AI marketing language platform Persado analysed email campaigns run by 50 UK retailers and travel companies over the Black Friday/Cyber Monday promotion period last year.
It categorised the 171 email subject lines under 15 emotions, and then gauged the reaction from 65 million email contacts to determine which emotions were most likely to elicit a response.
Urgency – messages such as "hurry" and "time’s running out" – was the most common emotion, appearing in more than one in five of the emails sent. But it was not one of the most effective.
Instead, the five emotional qualities found to deliver the best response were:
Challenge: phrases such as "are you ready?" and "prepare yourself"
Intimacy: messages that suggest familiarity or imply an existing relationship between the brand and consumer
Encouragement: the likes of "go for it", "treat yourself" and "almost there"
Guilt: language that plays on the fear of missing out, such as "a great offer inside – don’t let it slip away"
Fascination: focusing on the promise of new experiences, by saying things like "you have to try this"

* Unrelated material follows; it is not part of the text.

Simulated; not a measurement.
{"formula": "Rb2NbOF5", "space_group": "I4mm", "property": "relaxed structure and formation energy", "method": {"name": "r²SCAN", "program": "dft", "known_error": "On oxides and halides in our tests, it missed measured formation enthalpies by 0.07 eV per atom and volumes by 1% on average. Its competing phases and elements may have used any of our builds. Put on one zero, their energies agreed within 0.13 meV per atom in nine of ten, but about one magnetic run in fifty ended in another state."}, "notes": ["A learned potential took the relaxation's first steps, and DFT finished it. No distortion of lower symmetry was looked for, except any that an order of spins or orbitals brings, so the crystal may be unstable against one.", "The hull is built from a list of measured and predicted phases of these elements, in the same method. Most of those were relaxed by a learned potential and then loosely by DFT, which in a few left the potential's cell as it was.", "In our tests the cohesive energies of 22 transition metals missed by 0.4 eV per atom on average, and a compound carries its elements' errors in proportion.", "A label such as F1 counts that element's sites, in the structure's order.", "The formation energy is relative to bcc Rb, bcc Nb, O₂ molecules and F₂ molecules.", "Our list of phases has no other structure of this formula, so none was compared.", "In a wide-gap oxide of Ti, V, Nb, Ta, Mo or W, the gap in r²SCAN is typically 0 to 15% below the measured edge of absorption, by our tests."], "structure": {"cell": {"a": 5.991, "c": 9.407}, "sites": [["Rb", "4b", 0, 0.5, 0], ["Nb", "2a", 0, 0, 0.2525], ["O", "2a", 0, 0, 0.4395], ["F", "2a", 0, 0, 0.0301], ["F", "8c", 0.2286, 0.2286, 0.2292]], "relaxed_in": "r²SCAN", "before_relaxation": {"source": "a calculated one from the Alexandria database", "space_group": "I4mm", "cell": {"a": 6.129, "c": 9.655}, "sites": [["Rb", "4b", 0, 0.5, 0], ["Nb", "2a", 0, 0, 0.2489], ["O", "2a", 0, 0, 0.4341], ["F", "2a", 0, 0, 0.0278], ["F", "8c", 0.2274, 0.2274, 0.2252]]}}, "values": {"formation_energy_eV_per_atom": -3.226, "energy_above_hull_meV_per_atom": 30, "cohesive_energy_eV_per_atom": 4.91, "band_gap_eV": 5.06, "gap_is_direct": false, "least_direct_gap_eV": 5.1, "density_g_per_cm3": 3.69, "volume_Å3_per_atom": 18.76, "magnetic_order": "none", "dimensions_of_bonding": 3, "is_polar": true, "nearest_neighbours_Å": {"Nb–O": 1.76, "Nb–F": 1.95, "Rb–F": 3.01}, "neighbours": {"Rb": "10 F (2 at 3.01, 4 at 3.03 and 4 at 3.32 Å) and 2 O at 3.05 Å [distorted RbF₁₀O₂ cuboctahedron]", "Nb": "1 O at 1.76 Å and 5 F (4 at 1.95 and 1 at 2.09 Å) [NbOF₅ octahedron, uneven bonds, angles 84 to 96°]", "O": "1 Nb at 1.76 Å and 4 Rb at 3.05 Å", "F1": "1 Nb at 2.09 Å and 4 Rb at 3.01 Å", "F2": "1 Nb at 1.95 Å and 4 Rb (2 at 3.03 and 2 at 3.32 Å)"}, "shortest_distances_of_other_pairs_Å": {"Rb–Nb": 3.79}, "lowest_mixture_of_other_formulas": [{"formula": "Rb5Nb3OF18", "space_group": "I4cm", "share_of_atoms": 0.5, "formation_energy_eV_per_atom": -3.366, "structure_is_from": "the Materials Project"}, {"formula": "Rb2NbO2F3", "space_group": "Pnma", "share_of_atoms": 0.296, "formation_energy_eV_per_atom": -3.1, "structure_is_by_analogy": true}, {"formula": "Rb3NbOF6", "space_group": "P2_12_12_1", "share_of_atoms": 0.204, "formation_energy_eV_per_atom": -3.211, "structure_is_by_analogy": true}], "energy_above_that_mixture_meV_per_atom": 30}, "notes_on_the_results": {"notes": ["No moments survive from a start with parallel spins.", "The band gap is indirect, from the zone-boundary point k = (0.5, 0.5, 0) to Γ. The least direct gap lies at a point near k = (0.1, 0.1, 0). Here k is in the reciprocal axes of the conventional cell."]}, "run_times": {"relaxation_and_ground_state": ["The learned potential PET-MAD, first guess at the structure, which DFT may not use (9 atoms): 10 s on 4 vCPUs (AMD EPYC).", "r²SCAN single point, 2 runs (9 atoms): 12 s (245 k-points) and 20 s (75 k-points, spin-polarised) on 4 vCPUs (Intel Xeon).", "r²SCAN relaxation (9 atoms, 75 k-points, 7 steps): 20 s on 4 vCPUs (Intel Xeon).", "r²SCAN single point with band energies, 2 runs (9 atoms, 75 k-points): 13 s (bands at 26 k-points) and 27 s (bands at 60 k-points) on 4 vCPUs (Intel Xeon).", "Together these used 6.8 vCPU-minutes."]}}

Assaf Baciu, co-founder and senior vice-president product and engineering at Persado, said: "As Black Friday and Cyber Monday become increasingly crucial for the UK market, it’s only natural that brands react by trying to shout the loudest to attract attention.
"To rise above the noise, businesses need to avoid taking a ‘me-too’ attitude, and instead elevate their marketing messages to communicate with customers on an emotional level. Put simply, focusing on the language and emotions that resonate, combined with the attractiveness of their offers, can be key to success."
Emotional language accounted for as much as 60% of audience response to email campaigns, Baciu said.
He added: "When it comes to situations such as Black Friday, consumers are primed to scan for deals, but emotional language might give your brand a breakthrough moment in the inbox. By applying emotional language to their marketing, retailers can get personal with customers and demonstrate that they are helpful, handy and human."